Someday Lounge, 125 NW 5th Ave., 248-1030. 9 pm. $18. 21+.

THURSDAY JULY 22

[DRINK]

OREGON BREWERS FESTIVAL

Craft beer enthusiasts have four days to sample 81 beers or go on a weekend bender to try them all.

Tom McCall Waterfront Park, Northwest Glisan Street and Naito Parkway, 778-5917. Noon-9 pm Thursday-Saturday, noon-7 pm Sunday. Free admission, taster packets $10-$50.

[OPERA?] THE BARBER OF BRIDGETOWN
Electric Opera Company's updated take on Rossini's Barber of Seville features an orchestra of "12 electric guitars, four synthesizers and one gigantic drum kit." Scottish Rite Center, 1512 SW Morrison St., electricoperacompany.com. 7:30 pm Thursday-Friday, 2 pm Sunday, July 22-23 and 25. $15.

FRIDAY JULY 23

[MUSIC]

JIMMY CLIFF

Does your knowledge of reggae extend beyond putting a poster of Bob Marley in your dorm room freshman year? Finally, an excuse to get high at the zoo.

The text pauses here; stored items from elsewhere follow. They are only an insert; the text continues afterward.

1. Sn$_3$SbAs$_2$ (space group No. 42): r²SCAN+rVV10 shear elastic modulus 29.4 GPa, Young's modulus (Y) 75.0 GPa, Poisson's ratio σ 0.28, mass density 6.62 g cm⁻³, inverse volume compressibility 51.0 GPa, universal anisotropy 2.0
2. Ca$_2$Ag$_4$ZnGa$_3$ (space group No. 115): r²SCAN volume per atom 20.4 Å³/atom
3. ordered CuGe$_{0.5}$Si$_{0.5}$Te$_2$ (space group No. 42): r²SCAN+rVV10 magnitude of the Ge quadrupole coupling constant 7.25 MHz, highest zero-field quadrupole resonance frequency of the Ge nuclei 1.19 MHz, V$_{zz}$ at the Si nucleus 0.99 ×10²¹ V/m², asymmetry parameter η of the Si EFG tensor 0.03
4. Ca$_2$MgGa$_3$Al$_4$ (space group No. 115): r²SCAN Ga–Al nearest-neighbor distance 2.49 angstrom, Mg–Al nearest-neighbor distance 2.69 angstrom, Ca–Ga nearest-neighbor distance 3.26 angstrom
5. SrMgInGe$_2$ (space group No. 119): r²SCAN elastic constant C$_{11}$ 100 GPa, elastic constant C$_{12}$ 21.6 GPa, elastic constant C$_{13}$ 32.9 GPa, elastic constant C$_{33}$ 82.5 GPa, elastic constant C$_{44}$ 11.8 GPa, elastic constant C$_{66}$ 26.5 GPa
6. YCo$_3$B$_2$ (space group No. 191): r²SCAN (remark: metallic, and in good metals electrons carry most of the heat) κ$_e$ (Wiedemann–Franz, 300 K) 43 W/(m·K), bulk-to-shear modulus ratio 1.49, longitudinal elastic wave velocity (v$_l$) 7.28 km/s, transverse acoustic velocity 4.33 km/s, Debye sound velocity v$_D$ 4.80 km/s, θ$_{Debye}$ 647 K, theoretical minimum κ$_L$ 1.8 W/(m·K) [expt.: Debye temperature 573 K (calorimetric, specific heat)]
7. Mg2Sn2As3P (space group C2): r²SCAN+rVV10 avg. Bader charge (Mg) 1.60 e, avg. Bader charge (Sn) 0.90 e, avg. Bader charge (As) -1.22 e, avg. Bader charge (P) -1.35 e
8. SrIrCl$_6$ (space group No. 15): r²SCAN+rVV10 avg. Bader charge (Sr) 1.65 e, avg. Bader charge (Ir) 1.21 e, avg. Bader charge (Cl) -0.48 e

Oregon Zoo Amphitheater, 4001 SW Canyon Road, 220-2789. 7 pm. $24. All ages.

SATURDAY JULY 24

[FOOD]

PIX ICE CREAM SOCIAL

Your mission, should you choose to accept it, is to conquer the mighty Foghorn, a 22-scoop ice cream behemoth served in half a watermelon.

Pix Pâtisserie, 3402 SE Division St., 232-4407. 10 am-midnight. Priced by treat.

SUNDAY JULY 25

[SCREEN]

WONG KAR-WAI’S LOVE TRILOGY

Wong's loosely connected trilogy of lovesick 1960s period pieces—

Days of Being Wild

(3 pm),

In the Mood for Love

(5 pm) and

2046

(7 pm)—are almost too crushingly gorgeous to bear.

NW Film Center’s Whitsell Auditorium, 1219 SW Park Ave., 221-1156. $9 per movie.

TUESDAY JULY 27

[MUSIC]

WOLF PARADE

Spencer Krug and Dan Boeckner could shit in a bag and we'd still listen to it.